Last weekend’s beta introduced some big changes to Monster Hunter. Much has stayed the same; the weapons I played with (and their combos) were largely untouched, but they were perfect already.

There was enough new stuff, though, to make me feel a bit like a novice player again: Overwhelmed, but excited.

Scoutflies

What’s New In Monster Hunter: World

Tracking, scouting, and preparing for fights by foraging and crafting has always been part of Monster Hunter. In Monster Hunter World, all these activities are aided by Scoutflies, greenish fireflies that highlight things in the world that you can pick up, harvest, forage or track. Before you can find a monster, you have to find its tracks or markings and examine them.

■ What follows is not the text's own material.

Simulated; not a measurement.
{"formula": "Tl2Te2Se3", "space_group": "C2/m", "property": "electric field gradients and quadrupole couplings", "method": {"name": "r²SCAN+rVV10", "program": "dft", "known_error": "In our tests on 74 crystals, 83 quadrupole couplings of various elements lay typically 10% from the measured ones, and within 25% four times in five, though small ones can be far off."}, "notes": ["The gradients are for atoms at rest. Vzz is the tensor's principal value of largest size. A site's number counts its element's sites in the structure's order.", "Spin–orbit coupling is left out, which can move the gradients at and beside Tl and Te. In our tests it moved some heavy elements' by next to nothing, and Bi's in Bi₂Se₃ by over half.", "We haven't compared a gradient at Tl with measurement, so the known error doesn't cover it."], "caution": "Some of these results are doubtful; see the notes after them.", "structure": {"cell": {"a": 13.952, "b": 4.843, "c": 6.403, "beta": 91.16}, "sites": [["Tl", "4i", 0.3946, 0, 0.2195], ["Te", "4i", 0.1357, 0, 0.3286], ["Se", "2a", 0, 0, 0], ["Se", "4i", 0.2965, 0, 0.7631]], "relaxed_in": "r²SCAN+rVV10", "starting_structure": "a calculated one from the Alexandria database"}, "values": {"sites": {"Tl": {"Vzz_1e21_V_per_m2": 7.83, "asymmetry": 0.3}, "Te": {"Vzz_1e21_V_per_m2": 52.4, "asymmetry": 0.78}, "Se1": {"Vzz_1e21_V_per_m2": 48.1, "asymmetry": 0.12, "Vzz_axis": "towards a neighbouring Te"}, "Se2": {"Vzz_1e21_V_per_m2": 41.0, "asymmetry": 0.21, "Vzz_axis": "along b"}}}, "ground_state": {"method": "r²SCAN+rVV10", "program": "dft", "energy_above_hull_meV_per_atom": 73, "magnetic_order": "none"}, "notes_on_the_results": {"notes": ["By Löwdin's projections, Se1's p orbital along the axis of Vzz holds 1.12 electrons, and the two across it 1.62 each on average; Se2's p orbital along the axis of Vzz holds 1.12 electrons, and the two across it 1.60 each on average. These counts move charge from anions to cations, so they compare only between sites with like neighbours, and to about 0.03 electron. In our tests such counts followed large changes of a gradient, but not always those of about 10%.", "At Tl and Te, a coarser mesh of k-points may change the gradient by up to a quarter, or by 0.04 × 10²¹ V/m² where it is small."]}, "run_times": {"this_property": ["r²SCAN+rVV10 single point with electric field gradients, 2 runs (7 atoms): 15 s (1,920 k-points) and 24 s (900 k-points) on 16 vCPUs.", "r²SCAN+rVV10 single point (7 atoms, 432 k-points): 21 s on 16 vCPUs (Intel Xeon).", "Together these used 16 vCPU-minutes."]}}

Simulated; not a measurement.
{"formula": "Sn2O(CN2)", "space_group": "Pccn", "property": "band gap under pressure", "method": {"name": "r²SCAN, from cells of slightly less and more volume with the shape and atoms relaxed, at 0 K", "program": "dft", "known_error": "In our tests of r²SCAN on nine mostly stiff crystals without moments, the gap's dE/d ln V was on average 1.0 eV from the measured one and its dE/dP 7 meV per GPa, though a soft crystal's error per GPa can be many times that."}, "notes": ["The slopes leave out spin–orbit coupling, which can change them.", "The remaining notes are on the crystal's structure and ground state.", "The gap in r²SCAN is typically 20 to 30% too narrow, by our tests."], "values": {"gap_slope_with_pressure_meV_per_GPa": -261, "gap_slope_with_log_volume_eV": 5.84, "least_direct_gap_slope_with_log_volume_eV": 4.94, "hydrostatic_bulk_modulus_GPa": 22.4}, "structure": {"cell": {"a": 5.46, "b": 13.506, "c": 5.561}, "sites": [["Sn", "8e", 0.0476, 0.1505, 0.4651], ["C", "4a", 0, 0, 0], ["O", "4c", 0.25, 0.25, 0.2504], ["N", "8e", 0.1231, 0.0665, 0.0874]], "relaxed_in": "r²SCAN", "starting_structure": "a calculated one from the Materials Cloud three-dimensional crystals database, as copied in the data set Massive Atomic Diversity"}, "ground_state": {"method": "r²SCAN", "program": "dft", "energy_above_hull_meV_per_atom": 78, "band_gap_eV": 1.58, "band_gap_with_spin_orbit_eV": 1.57, "magnetic_order": "none"}, "notes_on_the_results": {"notes": ["With 2% less and more volume (steps of 0.02 in ln V), and the shape and atoms relaxed, the pressure changes by +0.49 and −0.41 GPa, which is a bulk modulus of 22.4 GPa. Each 1% of volume changes a by 0.74%, b by 0.07% and c by 0.20%.", "The r²SCAN gap changes by −118 meV when squeezed and by +116 meV when stretched, so dE/d ln V is 5.84 eV and dE/dP is −260.5 meV per GPa.", "The least direct gap changes by −100 meV when squeezed and by +98 meV when stretched, so its dE/d ln V is 4.94 eV and its dE/dP is −220.4 meV per GPa."]}, "run_times": {"this_property": ["r²SCAN relaxation in a fixed cell, 6 runs (24 atoms, 100 k-points): from 17 s (2 steps) to 29 s (5 steps) on 16 vCPUs (AMD EPYC), summing to 2.3 min.", "r²SCAN single point with band energies, 3 runs (24 atoms, 24 k-points, bands at 35 k-points): 6 to 10 s each on 16 vCPUs (AMD EPYC), summing to 24 s.", "Together these used 43 vCPU-minutes."]}}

This fills up a little bar, and when it’s full the Scoutflies will lead you to the target with a glowing green trail.

In previous Monster Hunter games, you’d have to explore every area on the map looking for your target and then chuck a paintball at a monster to keep it marked. This is a more natural-feeling tracking system.

Nonetheless, I’m in two minds about the Scoutflies. It’s useful to have mining points or forageable plants highlighted in the open world, but the glowing green trail monopolizes my attention and takes me out of my surroundings.

Scoutflies also take away the frantic, enjoyable process of chasing down a monster and locating its lair towards the end of a fight. They disappear as soon as a fight breaks out, but I’m kind of hoping they will be optional in the full game so I can use the map instead if I like.

No Zoning

What’s New In Monster Hunter: World

I didn’t expect this to have as big an impact as it does, but there are no loading screens between different areas of Monster Hunter‘s massive map, which comprises everything from ocean to jungle to desert. This means there are no breathers whilst the next area loads and no safe zones for you to disappear into when you need to use a potion.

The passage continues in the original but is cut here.